Part 3: Determining the wavelength of the laser Now that you understand the physics of the diffraction grating, and the meaning of the diffraction pattern on the screen, it is time to apply that knowledge. Your laser has an indication of its wavelength, but something you should always do in an experiment is calibrate your experimental equipment. Probably that number is not exactly correct. Small defects of fabrication can shift that wavelength a few nanometers from the one indicated. By pointing the laser beam to the diffraction grating and measuring the positions of the bright spots on your screen (as you did before) you should be able to determine that wavelength.

4. Using what you’ve just learned, you need to decide what distance from the diffraction grating to the screen is better. Record your data below, and then calculate the angle you observe:

5. Now consider the equation that relates that distance from grating to screen with the distance between bright spots and the wavelength of the laser (Eq. 1). From this equation you should determine the wavelength of the laser, but first you need to figure out the distance between the lines. Calculate this below, showing your work:

6. Now calculate the wavelength of your laser, showing your work and double-checking your units:

Page 5-8

Part 4: Qualitative spectroscopy You’ve seen that the pattern light creates when passing through a diffraction grating depends on the wavelength of the light. Lasers produce a single wavelength of light (a single color), but most light is a mixture of different colors and therefore made of many wavelengths. White light contains all the colors of the rainbow. Astronomers can use diffraction gratings to determine the chemical composition of stars lightyears away, because different atoms produce different light. Use your diffraction grating to explore three different kinds lights. Different kinds of lights include white LED household lights, colored LEDs (like device power lights), fluorescent lights, incandescent lights, streetlights, neon signs, or the Moon. Don’t use your laser or the Sun. In order to see the diffraction pattern, you’ll have to look at the light through the diffraction grating, holding the grating very close to your eye. The light source will need to appear fairly small, close to a point. Remember that the m=0 peak is in the same place for all wavelengths, so that’s not interesting. You’re looking for the m=1 peaks, where different colors are at different angles.

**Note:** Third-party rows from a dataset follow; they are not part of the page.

Computed values

Formula  Symmetry  Case  Theory  Remark  Result  expt.
C15 HfNi2  Fd-3m  -  AM05  -  density of states within about 0.2 eV of the Fermi level 0.633 states/eV per atom  -
ordered W0.5Mo0.5  Cmmm  +1.5% biaxial strain in the (010) plane  PW91  -  density of states within about 0.2 eV of the Fermi level 0.563 states/eV per atom; mean Fermi velocity 7.511 10⁵ m/s; mean in-plane stress, positive in tension 6.451 GPa  -
WTaGe2Si2  P4mm  -  LDA  -  density of states within about 0.2 eV of the Fermi level 0.245 states/eV per atom  -
hcp Ru  P63/mmc  +2.25% shear strain between [0001] and [1-100]  PBEsol  -  density of states within about 0.2 eV of the Fermi level 0.779 states/eV per atom; mean Fermi velocity 6.983 10⁵ m/s; energy relative to the unstrained cell 4.271 meV/atom; shear stress 4.579 GPa  -
hexagonal diamond Sn  P63/mmc  -  PBE  doubtful  density of states within about 0.2 eV of the Fermi level 0.044 states/eV per atom  -
Ag2ZnPbS4  I-42m  +2.4% biaxial strain in the (100) plane, other dimensions held  PBE  doubtful  density of states within about 0.2 eV of the Fermi level 0.292 states/eV per atom  -
HfPtSi2  Pmn21  -2.4% biaxial strain in the (001) plane  PBE  -  density of states within about 0.2 eV of the Fermi level 0.310 states/eV per atom; mean in-plane stress, positive in tension -6.219 GPa  -
NiAs-type MoN  P63/mmc  -  PBEsol  -  density of states within about 0.2 eV of the Fermi level 0.796 states/eV per atom  -
Nb3ZrCN3  Pm  +2.4% biaxial strain in the (001) plane  r²SCAN  -  density of states within about 0.2 eV of the Fermi level 0.417 states/eV per atom  -
CoSe  P63/mmc  -  PBE  -  density of states within about 0.2 eV of the Fermi level 0.968 states/eV per atom; mean Fermi velocity 3.259 10⁵ m/s; spin polarisation near the Fermi level 3.21 %  -
hexagonal FeSe  P63/mmc  -  PBEsol  -  density of states within about 0.2 eV of the Fermi level 1.122 states/eV per atom; mean Fermi velocity 2.966 10⁵ m/s; spin polarisation near the Fermi level -43.75 %; largest spin moment on one atom 2.279 μB  -
ZrCuPb  P63/mmc  -  PW91  -  density of states within about 0.2 eV of the Fermi level 0.399 states/eV per atom  -
ordered CdS0.25Se0.5Te0.25  Pmm2  -  r²SCAN+rVV10  -  density of states within about 0.2 eV of the Fermi level 0.096 states/eV per atom  -
TaMoSe4  -  sheet  LDA  -  density of states within about 0.2 eV of the Fermi level 0.626 states/eV per atom  -
ZnGeNAs  P3m1  at 5 GPa  PBE+D3  -  density of states within about 0.2 eV of the Fermi level 0.491 states/eV per atom  -
ordered ScGe0.5Si0.5  Amm2  +0.5% biaxial strain in the (001) plane  r²SCAN  -  density of states within about 0.2 eV of the Fermi level 0.460 states/eV per atom; mean Fermi velocity 4.808 10⁵ m/s  -
Fe3In  Pm-3m  on the lattice of Pt3In  PBEsol  -  density of states within about 0.2 eV of the Fermi level 0.851 states/eV per atom; mean Fermi velocity 2.516 10⁵ m/s; spin polarisation near the Fermi level -46.20 %; largest spin moment on one atom 2.566 μB  -
GeCdSeTe  P-6m2  on the lattice of GeZnSeTe  LDA  -  density of states within about 0.2 eV of the Fermi level 0.576 states/eV per atom  -
1T-NiTe2  -  -  LDA  -  density of states within about 0.2 eV of the Fermi level 0.562 states/eV per atom  -
calcite-type FeCO3  -  -1.5% uniaxial strain along [1-100]  r²SCAN  -  density of states within about 0.2 eV of the Fermi level 0.827 states/eV per atom; spin polarisation near the Fermi level -100 %; largest spin moment on one atom 3.675 μB; energy relative to the unstrained cell 1.183 meV/atom; uniaxial stress, positive in tension -2.371 GPa  unstrained FeCO3 (calcite type, R-3c): ordered moment = 5 μB (for Fe, neutron diffraction)
GaSn  Imm2  +2% biaxial strain in the (001) plane  r²SCAN  -  density of states within about 0.2 eV of the Fermi level 0.470 states/eV per atom  -
InSn  Pm-3m  -  PBE  -  density of states within about 0.2 eV of the Fermi level 0.509 states/eV per atom; mean Fermi velocity 13.39 10⁵ m/s  -
LiAu2  P-3m1  -  PBEsol  -  density of states within about 0.2 eV of the Fermi level 0.253 states/eV per atom; mean Fermi velocity 11.93 10⁵ m/s; shear modulus (Hill average) 28.61 GPa; Young's modulus (Hill average) 78.93 GPa; elastic constant C11 192.8 GPa; elastic constant C12 128.6 GPa  -
LiCNi3  Pm-3m  -  WC  -  density of states within about 0.2 eV of the Fermi level 1.003 states/eV per atom; largest spin moment on one atom 0.001 μB  -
{"compound": "iodine monofluoride", "space_group": "Cmcm, orthorhombic", "method": "HSE06+D3", "calculated band gap [eV]": 2.00}
{"compound": "In3N7Sc3Y", "space_group": "R3m, rhombohedral", "method": "PET-OMAD-S (machine-learned potential)", "Voigt–Reuss–Hill shear modulus [GPa]": 100.0, "Hill-averaged Young's modulus [GPa]": 253.3, "elastic stiffness c11 [GPa]": 344.1, "elastic stiffness c12 [GPa]": 112.2, "elastic stiffness c13 [GPa]": 94.41, "elastic stiffness c33 [GPa]": 332.4}
{"compound": "As2BeGe2MgP2", "space_group": "C2, monoclinic", "method": "DFT (PBEsol)", "bulk modulus B0 [GPa]": 71}
{"compound": "Zn4SSe3", "space_group": "Cm", "system": "-1.5% biaxial strain in the (001) plane, other dimensions held", "method": "r2SCAN meta-GGA", "low-frequency dielectric constant": 8.9}
{"compound": "Ag2HfZn", "space_group": "Fm-3m, cubic", "method": "HISS", "remark": "without LO-TO splitting", "highest Γ-point phonon frequency [cm-1]": 156}
{"compound": "Cs3AuC4N4", "space_group": "R3c", "method": "r²SCAN+D3(BJ)-ATM", "remark": "doubtful: it includes the strain energy of another functional's geometry", "formation enthalpy [eV per atom]": -0.28}
{"compound": "BiCuOSe", "space_group": "P4/nmm, tetragonal", "system": "biaxial ε∥ = -0.75%, (001) plane", "method": "PET-OMAD-S (machine-learned potential)", "κl,avg (300 K) [W m-1 K-1]": 1.760, "lattice thermal conductivity κ⊥ (normal to c) at 300 K [W m-1 K-1]": 2.278, "c-axis lattice thermal conductivity at 300 K [W m-1 K-1]": 0.722, "average κL at 300 K (isotopically pure) [W m-1 K-1]": 1.762, "observed": "BiCuOSe (P4/nmm): thermal conductivity 0.52 W/(m K) (298 K, lattice part, undoped, electronic part subtracted via Wiedemann-Franz); unstrained BiCuOSe (P4/nmm): thermal conductivity 1 W/(m K) (polycrystal, 298 K); unstrained BiCuOSe (P4/nmm): thermal conductivity 1.3 W/(m K) (polycrystal, 97.5% dense, 295 K, less the electrons' part, laser flash with Debye-model heat capacity)"}
{"compound": "HfPd5", "space_group": "Cmmm, orthorhombic", "method": "DFT (PBEsol)", "remark": "without LO-TO splitting", "highest Γ-point phonon frequency [cm-1]": 207}
{"compound": "Fe2OsP8Ru", "space_group": "C2/m, monoclinic", "system": "uniaxially strained by +2% along [001], zero transverse strain", "method": "SevenNet-0+D3(BJ) (machine-learned potential)", "remark": "without LO-TO splitting", "highest Γ-point phonon frequency [cm-1]": 408}
{"compound": "Cs5F2H3", "space_group": "C2/m, monoclinic", "system": "biaxial ε∥ = -2.4%, (001) plane", "method": "DFT (PBEsol)", "strain energy [meV/atom]": 3.233, "mean in-plane stress (negative in compression) [GPa]": -0.780}
{"compound": "Y4Au3Cd", "space_group": "P4/mmm", "method": "r2SCAN meta-GGA", "remark": "without LO-TO splitting", "highest Γ-point phonon frequency [cm-1]": 175}
{"compound": "AsCuTe", "space_group": "P-3m1, trigonal", "method": "PET-OMat-S (machine-learned potential)", "Voigt–Reuss–Hill shear modulus [GPa]": 14.78, "Hill-averaged Young's modulus [GPa]": 40.78, "elastic stiffness c11 [GPa]": 76.52, "elastic stiffness c12 [GPa]": 57.14, "elastic stiffness c13 [GPa]": 36.45, "elastic stiffness c33 [GPa]": 95.34}
{"compound": "ordered Ge0.375Si0.625", "space_group": "R3m, rhombohedral", "system": "ε_[0001] = -1.6%, uniaxial", "method": "GFN1-xTB (tight binding)", "strain energy [meV/atom]": 2.395, "uniaxial stress σ (positive in tension) [GPa]": -2.088}
{"compound": "aluminum vanadate", "space_group": "Cmcm, orthorhombic", "method": "DFT-LDA", "remark": "doubtful", "CBM effective mass [m0]": 2.20}
{"compound": "CuTa8", "space_group": "I4/mmm, tetragonal", "method": "PET-OMat-S (machine-learned potential)", "elastic stiffness c44 [GPa]": 62.93, "Poisson's ratio νH in the Hill approximation": 0.378, "polycrystalline longitudinal sound velocity [km/s]": 3.980, "transverse elastic wave velocity in the polycrystal [km/s]": 1.760, "θD from the mean sound velocity [K]": 227.1}
{"compound": "Au2GaLaTi", "space_group": "I-4m2, tetragonal", "method": "HSE06 hybrid DFT", "calculated band gap [eV]": 0.00}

7. What light did you pick for source 1? Sketch a rough drawing of the spectrum below, labeling colors.

8. What light did you pick for source 2? Sketch a rough drawing of the spectrum below, labeling colors.

9. What light did you pick for source 3? Sketch a rough drawing of the spectrum below, labeling colors.

Now we’ll explore how your computer monitor emits light. Open up the colored lines PDF file, and put it in full-screen mode so it’s the only thing on your screen. (Well, finish reading these directions first, if you’re reading them on your computer.) The room you’re in doesn’t need to be really dark to do this, but darker is better. Turn the monitor brightness up high. The first page is just black. Look through your grating at the screen. If you see anything, it’s from light sources other than your computer monitor, including reflections on the screen or nearby objects. You’ll have to ignore this stuff for the subsequent observations, or make your room darker.

Page 5-9

As you go through the subsequent pages, briefly describe what you observe through the grating, and how it’s different for the different colors.

10. Blue. Describe, and also take a picture of the spectrum with your phone (this takes a little practice).

11. Green. Describe, and also take a picture of the spectrum with your phone.

12. Red. Describe, and also take a picture of the spectrum with your phone.

13. Yellow. Describe. (No picture needed.)

14. Orange. Describe. How is it different from yellow? (No picture needed.)

15. Purple. Describe. (No picture needed.)

16. White. Describe, and also take a picture of the spectrum with your phone.

17. How does your computer screen create colors? When you turn in your lab, upload the four pictures from this section as well.

Page 5-10

Appendix A: Diffraction Patterns for double slits (D, E, and F) and a single slit (B) To produce these images, a green laser of λ = 532 nm was used. Double Slit D

Double Slit E

Double Slit F

Compare the patterns above to the single-slit pattern below. Single slits show only the fadeouts, due to the single-slit diffraction, but do not show the bright dots with dark regions in between (due to double-slit interference). Make sure you can distinguish the fadeouts from the dark spots between bright spots. Single Slit B

v. 2021-02-09